Hanley explains that the most powerful impact of state level cuts would come in indirect ways, since smaller public television stations in the state might have to close down altogether as an eventual result of Ventura’s cuts. Smaller stations in the area rely heavily on non-federal support–such as KSMQ in Austin, which counts on state funding for 30 percent of its budget. "It’s a domino effect if these other smaller stations go off the air, since we lose our impact in our pitch to statewide funders in claiming we appeal to a statewide audience.

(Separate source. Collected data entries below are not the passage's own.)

Simulation summary

Formula	Space group	System	Method	Remark	Result
Sn4BiTe5(110)	No. 87	14.1 Å film	r²SCAN	-	mean distance to the nearest neighbour 3.014 Å; distance between the film's outermost nuclei 12.62 Å; shortest distance between two atoms 2.942 Å
TlF(010)	No. 59	17.8 Å film	HSE06	-	mean distance to the nearest neighbour 2.509 Å; distance between the film's outermost nuclei 15.21 Å; shortest distance between two atoms 2.461 Å
Mg2CdZnS4(010)	No. 8	9.9 Å film	r²SCAN	-	mean distance to the nearest neighbour 2.370 Å; distance between the film's outermost nuclei 8.391 Å; shortest distance between two atoms 2.245 Å
Ir8Rh2Co(001)	No. 12	5.8 Å film	r²SCAN	-	mean distance to the nearest neighbour 2.585 Å; distance between the film's outermost nuclei 4.927 Å; shortest distance between two atoms 2.509 Å
PrCu2Si2(100)	No. 139	4.0 Å film	PBEsol	-	mean distance to the nearest neighbour 2.462 Å; distance between the film's outermost nuclei 2.147 Å; shortest distance between two atoms 2.333 Å
SrNiGe2(001)	No. 63	4.2 Å film	r²SCAN	-	mean distance to the nearest neighbour 2.555 Å; distance between the film's outermost nuclei 2.534 Å; shortest distance between two atoms 2.316 Å
MgNiIn(010)	No. 62	6.4 Å film	r²SCAN	-	mean distance to the nearest neighbour 2.567 Å; distance between the film's outermost nuclei 4.388 Å; shortest distance between two atoms 2.527 Å
K2TlPO4(100)	No. 44	14.2 Å film	HSE06	-	mean distance to the nearest neighbour 1.919 Å; distance between the film's outermost nuclei 13.48 Å; shortest distance between two atoms 1.520 Å
FrCuO(100)	No. 63	15.2 Å film	HSE06	-	mean distance to the nearest neighbour 2.239 Å; distance between the film's outermost nuclei 12.19 Å; shortest distance between two atoms 1.818 Å
BaMgGa3	-	slab model of the (100) surface, about 14 Å thick, with Sn for the outermost Ga	PBEsol	-	mean distance to the nearest neighbour 2.829 Å; height between the outermost atoms 12.85 Å; distance from a replaced site to the nearest atom of the rest of the film 2.705 Å
Zr3Ag5	-	slab model of the (110) surface, about 7 Å thick, with Zn for the outermost Ag	PBEsol	-	mean distance to the nearest neighbour 2.789 Å; height between the outermost atoms 4.776 Å; distance from a replaced site to the nearest atom of the rest of the film 2.715 Å
Ni2InSn2	-	slab model of the (100) surface, about 9 Å thick ({100} on the underlying tetragonal axes), with Sb for the outermost Sn	PBEsol	-	mean distance to the nearest neighbour 2.583 Å; height between the outermost atoms 7.014 Å; distance from a replaced site to the nearest atom of the rest of the film 2.596 Å
CeO2	-	slab model of the (111) surface, about 9 Å thick, with Se for the outermost O	PBEsol	-	mean distance to the nearest neighbour 2.436 Å; height between the outermost atoms 9.749 Å; distance from a replaced site to the nearest atom of the rest of the film 2.824 Å
NiSi(100)	No. 59	7.4 Å film	r²SCAN	-	mean distance to the nearest neighbour 2.293 Å; distance between the film's outermost nuclei 5.811 Å; shortest distance between two atoms 2.253 Å
Mn3Fe(100)	No. 139	5.2 Å film	PBEsol	doubtful	mean distance to the nearest neighbour 2.392 Å; distance between the film's outermost nuclei 3.472 Å; shortest distance between two atoms 2.372 Å
Ga5PAs4	Imm2	(100) surface, 4.0 Å film	r²SCAN	-	mean distance to the nearest neighbour 2.354 Å; distance between the film's outermost nuclei 2.609 Å; shortest distance between two atoms 2.282 Å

ItÕs oftentimes hard to explain to legislators why this is so crucial," says Hanley.
Says KSMQ general manager Rick Sailors, "To even have a shot at getting CPB funding, a station has to demonstrate a certain level of support from non-federal funding." He predicts that KSMQ would not be able to make up the loss from state funding two years from now to claim the necessary non-federal support dollars needed to qualify for the federal grant.
"This isn’t a trend, it’s an exception," says Mark Lynch, Senior Catalyst in the Office of the President at KTCA, who has been working with lobbyists to present information in support of public broadcasting to the Minnesota legislature. "Traditionally, public broadcasting has enjoyed support from a very wide range of people," he says. "Seventy-nine percent support government funding for public broadcasting in the state. When Ventura first announced his budget cuts, the commercial television stations turned around and wrote their support of public broadcasting to us, including the president of the Minnesota Broadcasters’ Association, so it’s not really a notion of whether the two are in competition."
Although Lynch understands Ventura’s reasoning due to his own personal experiences with commercial radio, he questions the Governor’s familiarity with the reality of public broadcasting and the significant reduction in local production both the Twin Cities and rural towns in the greater area could experience in the next few years.
"This reinforces chronic problems you see in public television," Lynch says. "When you’re trying to bridge the gap between urban and rural, rich and poor, you have to get out there, and increasingly in the smaller public television markets we’re seeing forums between inner city folks and farmers. It’s expensive to bridge these gaps, and that’s the first stuff that goes with these cuts, because it’s these kinds of mission-oriented programs that don’t generate much revenue.
"In turn," Lynch concludes, "the loss of local stations results in fewer federal, corporate, and foundation dollars coming to these communities. Fewer stations means fewer matched federal and corporate dollars, so you have less money for programming. Fewer people watch and then fewer people become members. It’s a downward spiral."
To make amends, since the Internet was such a successful tool for Ventura during his campaign for Governor (he has noted that the Internet is maturing much faster than television did as a medium for political communication), perhaps Ventura might suggest an educational forum be set up on the web for Minnesota farmers to peruse in between harvests and cow-milking.